I myself am a fortunate one; I was born in England
and a citizen no less. Born and kind of bred in Her Majesty's Empire
and,
hey, I've even met her. The name Nooriala is not even overtly
Muslim sounding. I travel for work and pack like a business
traveler. However, if there ever is an occasion that I have not
had time
to shave, well It's on that occasion that I seem to always
get selected for the 'random search', which all tall,
dark handsome stubble/beard-wearing foreign-looking terrorist
types do.
So it is with this in mind that I offer my fellow
Iranian travelers four helpful suggestions:
1) Always bathe and shave just before traveling.
This applies as equally to the hairy Iranian men who shave five
times
a day and
Iranian women who go through the daily Islamic ritual
of cleansing 5 times: shave / wax / tweeze / thread / bleach.

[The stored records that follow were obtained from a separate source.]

First-principles data

r2SCAN+rVV10//rev-vdW-DF2 predicts that the dissociation of adsorbed HCOOH into adsorbed HCOO and H on Ir(111) (remark: not checked against measurements) has a reaction energy at infinite separation of the adsorbed species of -0.78 eV.
RPBE//rev-vdW-DF2 gives cyclo[CCCH(O)CHCH]_ad + O_ad → cyclo[CCCCH(O)CH]_ad + OH_ad on the (10-15) surface of Ru (remark: not checked against measurements) a reaction energy at infinite separation of the adsorbed species of 0.44 eV.
optB88-vdW//rev-vdW-DF2 predicts that CNH* → NH* + C* on W(110) (remark: not checked against measurements) has a reaction energy at infinite separation of the adsorbed species of -1.25 eV.
r2SCAN+rVV10 predicts that the reaction O-H* + O-Hf(OH)3* → (O)2Hf(OH)2* + H2O (condensation; following O-H* + HfCl4 → O-HfCl3* + HCl and then O-HfCl3* + H2O → O-HfCl2(OH)* + HCl and then O-HfCl2(OH)* + H2O → O-HfCl(OH)2* + HCl and then O-HfCl(OH)2* + H2O → O-Hf(OH)3* + HCl; the grafted Hf is bonded to two O and one OH of the surface) on hydroxylated (-111) surface of monoclinic HfO2, bearing 2.3 terminal and 2.3 bridging OH groups per square nanometre (lateral cell area of 1.31 nm²) (remark: not checked against measurements) has a ΔE to the non-interacting products (reaction energy) of 2.06 eV, a reaction energy, final state = products on the surface before desorption of 0.80 eV and a desorption energy E_des (gaseous product) of 1.26 eV.
RPBE//rev-vdW-DF2 gives Hacac* → acac* + H* on the Cu(111) surface (Hacac: acetylacetone (enol), acac: acetylacetonate) (remark: not checked against measurements) a reaction energy at infinite separation of the adsorbed species of 0.43 eV.
rev-vdW-DF2 gives the surface reaction SiHCl2(a) → SiHCl(a) + Cl(a) on the Si termination of HfSi(210) (unit cell axes b < c < a) (remark: not checked against measurements) a reaction energy at infinite separation of the adsorbed species of -0.30 eV.
r2SCAN+rVV10//rev-vdW-DF2 gives the reaction Me-amd* → CH3NC(CH3)NCH2* + H* on Al/Ni-terminated NiAl(110) (Me-amd: N,N'-dimethylacetamidinate) (remark: not checked against measurements) a reaction energy at infinite separation of the adsorbed species of 0.05 eV.
r2SCAN+rVV10 predicts that the reaction Mo(CO)6 → MoC6O6(NH2)* (in which the surface's Si-N bond parts, with what it took from the surface in brackets) at a full inhibitor layer of acetylacetone (enol) (bound by Hacac + NH2* → C5H7O2* + NH3; 3.4 per nm²), less one molecule per cell, on amorphous Si3N4 with surface densities of 4.3 NH2 and 4.3 NH per nm² (slab cell with a surface area of 1.16 nm²) (remark: not checked against measurements; its edge-sharing tetrahedra may be unusually reactive; one patch of a glass that a learned potential made; the slab has a lower form) has a reaction energy with the products still adsorbed, referenced to the separated reactants of 0.11 eV.
r2SCAN+rVV10 predicts that the reaction [C4H10O2Si]H* + MoCl5 → [C4H10O2Si]MoCl4* + HCl at a full inhibitor layer of butyltrihydroxysilane (bound by Si(nBu)(OH)3 + H* → SiC4H11O2* + H2O; 2.8 per nm²) on amorphous SiO2 film surface with an areal OH density of 4.1/nm² (slab cell with a surface area of 1.45 nm²) (remark: not checked against measurements; one patch of a glass that a learned potential made; the slab has a lower form) has a reaction energy with the products still adsorbed, referenced to the separated reactants of -0.56 eV.
r2SCAN+rVV10//rev-vdW-DF2 predicts that the surface reaction TaHF4* + H* → TaF4* + H2* on the Al-terminated Al3Ta(110) surface (remark: this method puts whole depositions too far uphill) has a reaction energy at infinite separation of the adsorbed species of 0.22 eV.
r2SCAN+rVV10//rev-vdW-DF2 predicts that N(CH3)2 transfer from Al(N(CH3)2)3Cl* to the Al-terminated Al3Ti(110) surface to give Al(N(CH3)2)2Cl* and N(CH3)2* (remark: this method puts whole depositions too far uphill) has a reaction energy at infinite separation of the adsorbed species of -0.99 eV.
r2SCAN+rVV10//rev-vdW-DF2 gives the elementary step *BO → *B + *O on the Al-terminated (001) surface of θ-phase CuAl2 (remark: not checked against measurements) a reaction energy at infinite separation of the adsorbed species of -0.74 eV.
rev-vdW-DF2//r2SCAN+rVV10 predicts that the reaction MoCl5 → MoCl4* + Cl* at a full inhibitor layer of diethyl sulfide (bound by Et2S → C2H5S* + C2H5*; 2.6 per nm²), less one molecule per cell, on bare Mo(110) surface (slab cell with a surface area of 1.54 nm²) (remark: not checked against measurements; its electronic state is in doubt; the inhibitors move aside, over an unknown barrier; the reference layer relaxed to a lower form) has a reaction energy with the products still adsorbed, referenced to the separated reactants of -6.13 eV.
r2SCAN+rVV10 predicts that the reaction H* + H* → H2(g) (recombinative desorption) at the two atoms of one dimer (Si-H and Si-H) on H-covered Ge(001)-2×1, with its top layer of Si (lateral cell area of 2.56 nm²) (remark: not checked against measurements) has a ΔE to the non-interacting products (reaction energy) of 2.15 eV, a reaction energy, final state = products on the surface before desorption of 2.11 eV and a desorption energy E_des (gaseous product) of 0.04 eV.
rev-vdW-DF2//r2SCAN+rVV10 predicts that the reaction SiH2(g) → SiH2* (addition to dangling bonds; the Si atom bridges the two sites) at the two atoms of the upper terrace's last dimer (bare Si and bare Si) on clean 2×1-reconstructed Si(001) surface containing rebonded SB steps (lateral cell area of 4.73 nm²) (remark: not checked against measurements; a structure isn't fully relaxed; the steps were kept buckled, though a level form with spins is lower in some methods) has an energy of reaction, from isolated reactants to product of -3.29 eV.
RPBE//rev-vdW-DF2 predicts that the reaction CH3CH(C)NC(CH3)NCH(CH)CH3* → CH3CH(CH)NC(CH3)N* + CH3CHC* on Co(0001) (remark: not checked against measurements) has a reaction energy at infinite separation of the adsorbed species of -0.53 eV.
rev-vdW-DF2 predicts that the elementary step RhCl(CO)* + * → RhCl* + CO* on Rh(111) (remark: this method puts whole depositions too far uphill) has a reaction energy at infinite separation of the adsorbed species of 0.47 eV.
RPBE//r2SCAN+rVV10 gives the reaction SiMe3* → SiMe2* + Me* (further dissociation; following SiMe3(NMe2) → SiMe3* + NMe2*; the grafted Si is bonded to one Pt of the surface) on bare Pt(111) (1.07 nm² cell) (remark: not checked against measurements; its electronic state is in doubt; the initial surface has a lower form) a reaction energy of 0.32 eV and an energy of reaction to the product, lowest-energy site found of -0.37 eV.
optB88-vdW//rev-vdW-DF2 predicts that the reaction Al(CH3)2Br* → Al(CH3)Br* + CH3* on Al-terminated γ-TiAl(110) (remark: this method puts whole depositions too far uphill) has a reaction energy at infinite separation of the adsorbed species of -0.03 eV.
optB88-vdW//rev-vdW-DF2 predicts that the reaction dmap* → CH3N(CH3)CH2C(CH3)O* + H* on Ni/Si-terminated NiSi(111) (dmap: 1-dimethylamino-2-propoxide) (remark: not checked against measurements) has a reaction energy at infinite separation of the adsorbed species of -0.29 eV.
r2SCAN+rVV10 predicts that the reaction [C2H5O]* + Hf(NMe2)4 → NMe2* + [C2H5O]Hf(NMe2)3 (Hf(NMe2)4 = tetrakis(dimethylamido)hafnium) at a full inhibitor layer of ethanol (bound by EtOH + OH* → C2H5O* + H2O; 5.4 per nm²) on amorphous Al2O3 film surface with an areal OH density of 7.2/nm² (slab cell with a surface area of 1.11 nm²) (remark: not checked against measurements; one patch of a glass that a learned potential made; the separated products may be too high; the slab has a lower form) has a reaction energy between isolated reactants and isolated products of 1.04 eV.
RPBE//rev-vdW-DF2 gives the reaction Ti(CH3)Cl3* + SiCl3* → Ti(CH3)Cl2* + SiCl4* on Si-terminated C54-TiSi2(111) (remark: this method puts whole depositions too far uphill; a pose that displaces a surface atom is lower) a reaction energy at infinite separation of the adsorbed species of 0.74 eV.
r2SCAN+rVV10//rev-vdW-DF2 predicts that SiHF2_ad → SiF2_ad + H_ad on PtSi (011) (Si-terminated, axes b < a < c) (remark: not checked against measurements) has a reaction energy at infinite separation of the adsorbed species of -0.38 eV.
r2SCAN+rVV10//rev-vdW-DF2 gives CH3NH2* → CH3* + NH2* on Al/Co-terminated CoAl(110) (remark: not checked against measurements; the slab's lower magnetic state isn't used) a reaction energy at infinite separation of the adsorbed species of -0.56 eV.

2) Do not carry a Sultani Kabab in your hand-luggage
back form Tehran. My cousin Reza did this and was duly stopped
and his
bag was searched. It was then that they opened up his
hand-luggage and saw a 100cm thin cylindrical object wrapped in
aluminum
foil. Yes a famous Sultani in Nan. Try explaining that
one...
3) Try to speak the native language of where you
are traveling from/to and not Farsi loudly. If English is
the language
'de jour', do not sing nursery rhymes to your children
in the
following fashion:
"Toovink-kel toovink-kel lee-tell ess-tar
How I vander vat youuuu arrrre"
You will immediately be red-flagged and made to
watch CNN for indoctrination.
4) Knowing that as an Iranian it will take you
more time than others to get to the boarding
stage, imagine
the
flight leaves
3 hours
earlier than it is supposed to. This way you
may actually arrive on time or, let us whisper this
part 'be early'.
I remember in 1998 a flight I had form London
to St Etienne for
the Iran vs. Yugoslavia World Cup match. We
arrived 1 minute before the doors
closed and ran to our sold out plane, only
to find it half-empty. It wasn't for a good 45 minutes
to an hour
till every Arash,
Ali, Mohammad and of course Javad got on the
plane smiling, bowing their heads saying "Bebakhshid". (It is
also important to note that during the flight all the vodka
was sold out before the stewardesses got halfway down the isle.)
I leave you all with my best wishes and pray
you have safe rectal-exam-free flights.